While the gospel never changes, its communication can be adapted to the cultural forms or any given culture. This is sometimes referred to as the incarnational or enculturation model of evangelism.

[Q] How might we use the cultural forms of our own society in order to communicate the gospel? Where do you see examples of it already happening? What are the dangers of using secular contemporary forms in order to communicate the gospel?

PART 3

Apply Your Findings


Stackhouse summarizes the five major ways in which Christians have responded to culture, as presented in Niebuhr’s classic work, Christ and Culture (1951). Together as a class, review each of these types briefly. Perhaps it helps to give each a one-word label: separatist, accomodationist, synthetic, paradoxical, and transformationist.

[Q] Then ask the class members to place themselves in Niebuhr’s typology: Which one best suits you?

[Q] Which of the biblical principles above are reflected in each of the types? Does one type seem to reflect more biblical principles than others do? If so, which one and why?

If time allows, continue your discussion along all or any of these lines:



[Q] What would be lost, for instance, if there weren’t some Christians who emphasize the lostness of the world and separation from the evil of the world?

[Q] What would be lost if there weren’t some Christians in the world committed to transforming the world through missions, health care, education, business, politics, and the arts?

[Q] If each one of these positions has some necessary, perhaps even biblical, emphases, what are the downsides of each type?

[Q] Stackhouse maintains that the Christ-against-culture stance—the sectarian impulse—has been characteristic of fundamentalists who want to maintain separation from the world. The Christ-of-culture type, he says, characterizes some evangelicals who blur the lines between allegiance to God and country and see America as either a Christian nation or a place where we should work to realize our Christian ideals. Do you agree with Stackhouse’s assumptions here? Why or why not? Do you see examples of Niebuhr’s mediating positions—those between these two extremes—evident among evangelical Christians?
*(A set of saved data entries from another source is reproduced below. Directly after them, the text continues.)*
Cl8Hg2PdTl2 (C2/m), p-type carriers by r²SCAN+SOC (remark: The holes are so heavy that they may hop rather than move in bands, which the calculation assumes) → Seebeck coefficient at 900 K (doping 1e+18 per cm³) 817 μV/K, Seebeck coefficient at 900 K (doping 1e+19 per cm³) 623 μV/K, Seebeck coefficient at 900 K (doping 1e+20 per cm³) 425 μV/K, Seebeck coefficient at 900 K (doping 1e+21 per cm³) 229 μV/K
orthorhombic lithium titanium oxyphosphate, conduction electrons by HSE06+SOC (remark: The electrons are so heavy that they may hop rather than move in bands, which the calculation assumes) → Seebeck coefficient at 900 K (doping 1e+18 per cm³) -890 μV/K, Seebeck coefficient at 900 K (doping 1e+19 per cm³) -692 μV/K, Seebeck coefficient at 900 K (doping 1e+20 per cm³) -494 μV/K, Seebeck coefficient at 900 K (doping 1e+21 per cm³) -296 μV/K
Ga2Mg2S3Se2 (P-3m1), conduction electrons by r²SCAN+SOC → Seebeck coefficient at 900 K (doping 1e+18 per cm³) -513 μV/K, Seebeck coefficient at 900 K (doping 1e+19 per cm³) -324 μV/K, Seebeck coefficient at 900 K (doping 1e+20 per cm³) -185 μV/K
CuLaSSrTe2 (Cmcm), p-type carriers by HSE06+SOC → Seebeck coefficient at 900 K (doping 1e+18 per cm³) 600 μV/K, Seebeck coefficient at 900 K (doping 1e+19 per cm³) 413 μV/K, Seebeck coefficient at 900 K (doping 1e+20 per cm³) 232 μV/K, Seebeck coefficient at 900 K (doping 1e+21 per cm³) 98 μV/K
caesium triborate (CsB3O5) (P2_12_12_1), conduction electrons by HSE06+SOC → Seebeck coefficient at 900 K (doping 1e+18 per cm³) -558 μV/K, Seebeck coefficient at 900 K (doping 1e+19 per cm³) -362 μV/K, Seebeck coefficient at 900 K (doping 1e+20 per cm³) -176 μV/K
AgRhSe2 (R-3m), holes by r²SCAN+SOC (remark: The undoped crystal's own electrons and holes change the coefficient by 10 μV/K or more up to 10¹⁸ per cm³ at 300 K, up to 10²⁰ at 600 K and up to 10²⁰ at 900 K, and the second set's often at heavier doping and lower temperature too. Those values, of which some even have their sign reversed, hang on the gap, and on giving electrons and holes the same relaxation time. r2SCAN usually makes a gap too narrow. HSE06 gives these bands a gap of 0.70 eV) → Seebeck coefficient at 900 K (doping 1e+18 per cm³) -228 μV/K, Seebeck coefficient at 900 K (doping 1e+19 per cm³) -212 μV/K, Seebeck coefficient at 900 K (doping 1e+20 per cm³) 66 μV/K, Seebeck coefficient at 900 K (doping 1e+21 per cm³) 171 μV/K
InSe3YZn (Cmcm), conduction electrons by r²SCAN+SOC → Seebeck coefficient at 900 K (doping 1e+18 per cm³) -771 μV/K, Seebeck coefficient at 900 K (doping 1e+19 per cm³) -573 μV/K, Seebeck coefficient at 900 K (doping 1e+20 per cm³) -375 μV/K, Seebeck coefficient at 900 K (doping 1e+21 per cm³) -181 μV/K
Ga2SeSi (I-42d), p-type carriers by HSE06+SOC → Seebeck coefficient at 900 K (doping 1e+18 per cm³) 706 μV/K, Seebeck coefficient at 900 K (doping 1e+19 per cm³) 508 μV/K, Seebeck coefficient at 900 K (doping 1e+20 per cm³) 314 μV/K, Seebeck coefficient at 900 K (doping 1e+21 per cm³) 140 μV/K
Ruddlesden–Popper Nd2O5S2Ti2, conduction electrons by r²SCAN+SOC (remark: The undoped crystal's own electrons and holes change the coefficient by 10 μV/K or more up to 10¹⁸ per cm³ at 900 K, and the second set's often at heavier doping and lower temperature too. Those values hang on the gap, and on giving electrons and holes the same relaxation time. r2SCAN usually makes a gap too narrow. In the DFT code and without spin-orbit coupling, HSE06 gives these bands a gap of 2.02 eV) → Seebeck coefficient at 900 K (doping 1e+18 per cm³) -624 μV/K, Seebeck coefficient at 900 K (doping 1e+19 per cm³) -473 μV/K, Seebeck coefficient at 900 K (doping 1e+20 per cm³) -276 μV/K, Seebeck coefficient at 900 K (doping 1e+21 per cm³) -91 μV/K
AsGe3P2 (C2/m), p-type carriers by HSE06+SOC → Seebeck coefficient at 900 K (doping 1e+18 per cm³) 560 μV/K, Seebeck coefficient at 900 K (doping 1e+19 per cm³) 390 μV/K, Seebeck coefficient at 900 K (doping 1e+20 per cm³) 198 μV/K, Seebeck coefficient at 900 K (doping 1e+21 per cm³) 51 μV/K
P2SrZn2 (P-3m1), conduction electrons by HSE06+SOC → Seebeck coefficient at 900 K (doping 1e+18 per cm³) -674 μV/K, Seebeck coefficient at 900 K (doping 1e+19 per cm³) -476 μV/K, Seebeck coefficient at 900 K (doping 1e+20 per cm³) -282 μV/K, Seebeck coefficient at 900 K (doping 1e+21 per cm³) -116 μV/K
AsInS3 (Cmc2_1), p-type carriers by r²SCAN+SOC (remark: The undoped crystal's own electrons and holes change the coefficient by 10 μV/K or more up to 10¹⁸ per cm³ at 900 K, and the second set's often at heavier doping and lower temperature too. Those values hang on the gap, and on giving electrons and holes the same relaxation time. r2SCAN usually makes a gap too narrow. HSE06 gives these bands a gap of 1.48 eV) → Seebeck coefficient at 900 K (doping 1e+18 per cm³) 659 μV/K, Seebeck coefficient at 900 K (doping 1e+19 per cm³) 522 μV/K, Seebeck coefficient at 900 K (doping 1e+20 per cm³) 326 μV/K, Seebeck coefficient at 900 K (doping 1e+21 per cm³) 136 μV/K
Bi2Cu2O2SSe (P4mm), p-type carriers by HSE06+SOC → Seebeck coefficient at 900 K (doping 1e+18 per cm³) 13 μV/K, Seebeck coefficient at 900 K (doping 1e+19 per cm³) 544 μV/K, Seebeck coefficient at 900 K (doping 1e+20 per cm³) 379 μV/K, Seebeck coefficient at 900 K (doping 1e+21 per cm³) 192 μV/K
PtS2 (R-3m), electrons by r²SCAN+SOC (remark: The undoped crystal's own electrons and holes change the coefficient by 10 μV/K or more up to 10¹⁸ per cm³ at 900 K, and the second set's often at heavier doping and lower temperature too. Those values hang on the gap, and on giving electrons and holes the same relaxation time. r2SCAN usually makes a gap too narrow. HSE06 gives these bands a gap of 1.55 eV) → Seebeck coefficient at 900 K (doping 1e+18 per cm³) -498 μV/K, Seebeck coefficient at 900 K (doping 1e+19 per cm³) -561 μV/K, Seebeck coefficient at 900 K (doping 1e+20 per cm³) -373 μV/K, Seebeck coefficient at 900 K (doping 1e+21 per cm³) -183 μV/K
antiperovskite OSnSr3, p-type carriers by r²SCAN+SOC (remark: The undoped crystal's own electrons and holes change the coefficient by 10 μV/K or more up to 10¹⁹ per cm³ at 300 K, up to 10¹⁹ at 600 K and up to 10²⁰ at 900 K, and the second set's often at heavier doping and lower temperature too. Those values hang on the gap, and on giving electrons and holes the same relaxation time. r2SCAN usually makes a gap too narrow. HSE06 gives these bands no gap) → Seebeck coefficient at 900 K (doping 1e+18 per cm³) 15 μV/K, Seebeck coefficient at 900 K (doping 1e+19 per cm³) 50 μV/K, Seebeck coefficient at 900 K (doping 1e+20 per cm³) 118 μV/K
ordered MgSe0.75S0.25 (Pmn2_1), conduction electrons by r²SCAN+SOC → Seebeck coefficient at 900 K (doping 1e+18 per cm³) -451 μV/K, Seebeck coefficient at 900 K (doping 1e+19 per cm³) -258 μV/K, Seebeck coefficient at 900 K (doping 1e+20 per cm³) -98 μV/K
Y2ZrO5 (Pnma), electrons by HSE06+SOC → Seebeck coefficient at 900 K (doping 1e+18 per cm³) -602 μV/K, Seebeck coefficient at 900 K (doping 1e+19 per cm³) -404 μV/K, Seebeck coefficient at 900 K (doping 1e+20 per cm³) -214 μV/K, Seebeck coefficient at 900 K (doping 1e+21 per cm³) -70 μV/K
tribarium tungstate (Ba3WO6) (P-1), p-type carriers by HSE06+SOC → Seebeck coefficient at 900 K (doping 1e+18 per cm³) 804 μV/K, Seebeck coefficient at 900 K (doping 1e+19 per cm³) 605 μV/K, Seebeck coefficient at 900 K (doping 1e+20 per cm³) 407 μV/K, Seebeck coefficient at 900 K (doping 1e+21 per cm³) 209 μV/K
Ba2O5W (Pnma), p-type carriers by r²SCAN+SOC (remark: The holes are so heavy that they may hop rather than move in bands, which the calculation assumes) → Seebeck coefficient at 900 K (doping 1e+18 per cm³) 842 μV/K, Seebeck coefficient at 900 K (doping 1e+19 per cm³) 644 μV/K, Seebeck coefficient at 900 K (doping 1e+20 per cm³) 445 μV/K, Seebeck coefficient at 900 K (doping 1e+21 per cm³) 247 μV/K
Ba2P7Cl (P21/m), electrons by HSE06+SOC → Seebeck coefficient at 900 K (doping 1e+18 per cm³) -655 μV/K, Seebeck coefficient at 900 K (doping 1e+19 per cm³) -458 μV/K, Seebeck coefficient at 900 K (doping 1e+20 per cm³) -265 μV/K, Seebeck coefficient at 900 K (doping 1e+21 per cm³) -103 μV/K
C14H16N14Zn (C2/m), holes by r²SCAN+SOC (remark: The holes are so heavy that they may hop rather than move in bands, which the calculation assumes) → Seebeck coefficient at 900 K (doping 1e+18 per cm³) 768 μV/K, Seebeck coefficient at 900 K (doping 1e+19 per cm³) 570 μV/K, Seebeck coefficient at 900 K (doping 1e+20 per cm³) 371 μV/K, Seebeck coefficient at 900 K (doping 1e+21 per cm³) 167 μV/K
Ga8As7P (F-43m), electrons by r²SCAN+SOC → Seebeck coefficient at 900 K (doping 1e+18 per cm³) -416 μV/K, Seebeck coefficient at 900 K (doping 1e+19 per cm³) -268 μV/K, Seebeck coefficient at 900 K (doping 1e+20 per cm³) -191 μV/K
Bi2Li3Y (P-3m1), conduction electrons by r²SCAN+SOC (remark: The undoped crystal's own electrons and holes change the coefficient by 10 μV/K or more up to 10²¹ per cm³ at 300 K, up to 10²¹ at 600 K and up to 10²¹ at 900 K, and the second set's often at heavier doping and lower temperature too. Those values hang on the overlap, and on giving electrons and holes the same relaxation time. r2SCAN can close a real gap. HSE06 gives these bands no gap) → Seebeck coefficient at 900 K (doping 1e+18 per cm³) -24 μV/K, Seebeck coefficient at 900 K (doping 1e+19 per cm³) -26 μV/K, Seebeck coefficient at 900 K (doping 1e+20 per cm³) -41 μV/K, Seebeck coefficient at 900 K (doping 1e+21 per cm³) -87 μV/K
AlGa2Sb3 (I-4m2), p-type carriers by r²SCAN+SOC (remark: The undoped crystal's own electrons and holes change the coefficient by 10 μV/K or more up to 10¹⁹ per cm³ at 900 K, and the second set's often at heavier doping and lower temperature too. Those values hang on the gap, and on giving electrons and holes the same relaxation time. r2SCAN usually makes a gap too narrow. HSE06 gives these bands a gap of 0.96 eV) → Seebeck coefficient at 900 K (doping 1e+18 per cm³) 140 μV/K, Seebeck coefficient at 900 K (doping 1e+19 per cm³) 358 μV/K, Seebeck coefficient at 900 K (doping 1e+20 per cm³) 189 μV/K, Seebeck coefficient at 900 K (doping 1e+21 per cm³) 78 μV/K
dipotassium tetrabromopalladate (K2PdBr4) (P4/mmm), conduction electrons by HSE06+SOC → Seebeck coefficient at 900 K (doping 1e+18 per cm³) -660 μV/K, Seebeck coefficient at 900 K (doping 1e+19 per cm³) -462 μV/K, Seebeck coefficient at 900 K (doping 1e+20 per cm³) -268 μV/K, Seebeck coefficient at 900 K (doping 1e+21 per cm³) -93 μV/K
ordered CdTe0.25S0.75 (R3m), conduction electrons by HSE06+SOC → Seebeck coefficient at 900 K (doping 1e+18 per cm³) -166 μV/K, Seebeck coefficient at 900 K (doping 1e+19 per cm³) -201 μV/K, Seebeck coefficient at 900 K (doping 1e+20 per cm³) -77 μV/K
AgHg2InS4 (Cm), p-type carriers by HSE06+SOC → Seebeck coefficient at 900 K (doping 1e+18 per cm³) 65 μV/K, Seebeck coefficient at 900 K (doping 1e+19 per cm³) 464 μV/K, Seebeck coefficient at 900 K (doping 1e+20 per cm³) 288 μV/K, Seebeck coefficient at 900 K (doping 1e+21 per cm³) 126 μV/K
O6PtY2Zn (P2_1/c), p-type carriers by r²SCAN+SOC → Seebeck coefficient at 900 K (doping 1e+18 per cm³) 762 μV/K, Seebeck coefficient at 900 K (doping 1e+19 per cm³) 563 μV/K, Seebeck coefficient at 900 K (doping 1e+20 per cm³) 365 μV/K, Seebeck coefficient at 900 K (doping 1e+21 per cm³) 169 μV/K
LuCOB (Ca4LuO(BO3)3) (Cm), conduction electrons by HSE06+SOC → Seebeck coefficient at 900 K (doping 1e+18 per cm³) -570 μV/K, Seebeck coefficient at 900 K (doping 1e+19 per cm³) -373 μV/K, Seebeck coefficient at 900 K (doping 1e+20 per cm³) -187 μV/K, Seebeck coefficient at 900 K (doping 1e+21 per cm³) -55 μV/K
BaZrSi3O9 (P-6c2), electrons by r²SCAN+SOC → Seebeck coefficient at 900 K (doping 1e+18 per cm³) -770 μV/K, Seebeck coefficient at 900 K (doping 1e+19 per cm³) -571 μV/K, Seebeck coefficient at 900 K (doping 1e+20 per cm³) -373 μV/K, Seebeck coefficient at 900 K (doping 1e+21 per cm³) -173 μV/K
AgTeSe3 (C2/m), holes by HSE06+SOC → Seebeck coefficient at 900 K (doping 1e+18 per cm³) -89 μV/K, Seebeck coefficient at 900 K (doping 1e+19 per cm³) -58 μV/K, Seebeck coefficient at 900 K (doping 1e+20 per cm³) 150 μV/K, Seebeck coefficient at 900 K (doping 1e+21 per cm³) 55 μV/K
HMgNa3O8P2 (P-1), conduction electrons by r²SCAN+SOC → Seebeck coefficient at 900 K (doping 1e+18 per cm³) -545 μV/K, Seebeck coefficient at 900 K (doping 1e+19 per cm³) -348 μV/K, Seebeck coefficient at 900 K (doping 1e+20 per cm³) -164 μV/K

Stackhouse maintains that paradox is a difficult place for evangelicals to occupy. Evangelicals prefer the binary oppositions of light and darkness, the church and the world, the spirit and the flesh. Stackhouse himself seems to prefer the “Christ and culture in paradox” position, concluding that “we might also recognize that God has called us to lives of difficult paradox, of painful negotiation between conflicting and competitive values, seeking to cooperate with God wherever he is at work. Such a position, full of ambiguity and irony, is also full of faith and hope.” What do you think of Stackhouse’s argument? Can you think about instances in your own life when you were forced to make a difficult moral decision in which, perhaps, there may not have been black and white alternatives, only different shades of gray? If time allows, give the class opportunity to share such incidents with each other.

In a trenchant critique of Niebuhr’s Christ and Culture typology, John Howard Yoder argues that culture isn’t monolithic. Even the Amish, for example, aren’t anti-culture; they accept some aspects of the dominant culture while developing alternatives for other aspects. Some aspects of any given culture Christians will be able to use and accept; others, they will need to reject. This calls for discernment that takes place in the context of the church, the body of Christ, informed by Scripture under the guidance of the Holy Spirit. This discernment will lead Christians to reject some aspects of culture, adopt and adapt other aspects, and work toward the transformation of still other elements of culture. Unfortunately, Christians today are divided over which aspects of our culture are acceptable and which ones aren’t—although this isn’t unique to the church today.

[Q] “Culture wars” have been present within the church almost from the beginning. For discussion: How does your congregation serve as a place of discerning what is right or wrong about culture? Identify elements in our culture that illustrate these three responses to culture: rejection, acceptance, transformation. For example, pornography would be an obvious cultural expression to reject, yet art as a whole can be used and/or transformed. Think of examples in your life of these three responses to culture. In the aftermath of the September 11 terrorist attacks, there has been a great outpouring of American patriotism. For Christians, could participation in this patriotism amount to an example of the accomodationist or the synthetic stance toward culture? Is there a danger that such patriotism can be idolatrous for Christians?

Study prepared by Christian Century associate editor and former Christianity Today associate editor Richard A. Kauffman.























A Handout for Further Study

Culture: Love It, Leave It, or Transform It

Richard Niebuhr’s Christ and Culture is 50 years old—
and still has something wise to say to evangelicals.

In the coming week, be especially mindful of the values communicated in two areas: advertising and mass media.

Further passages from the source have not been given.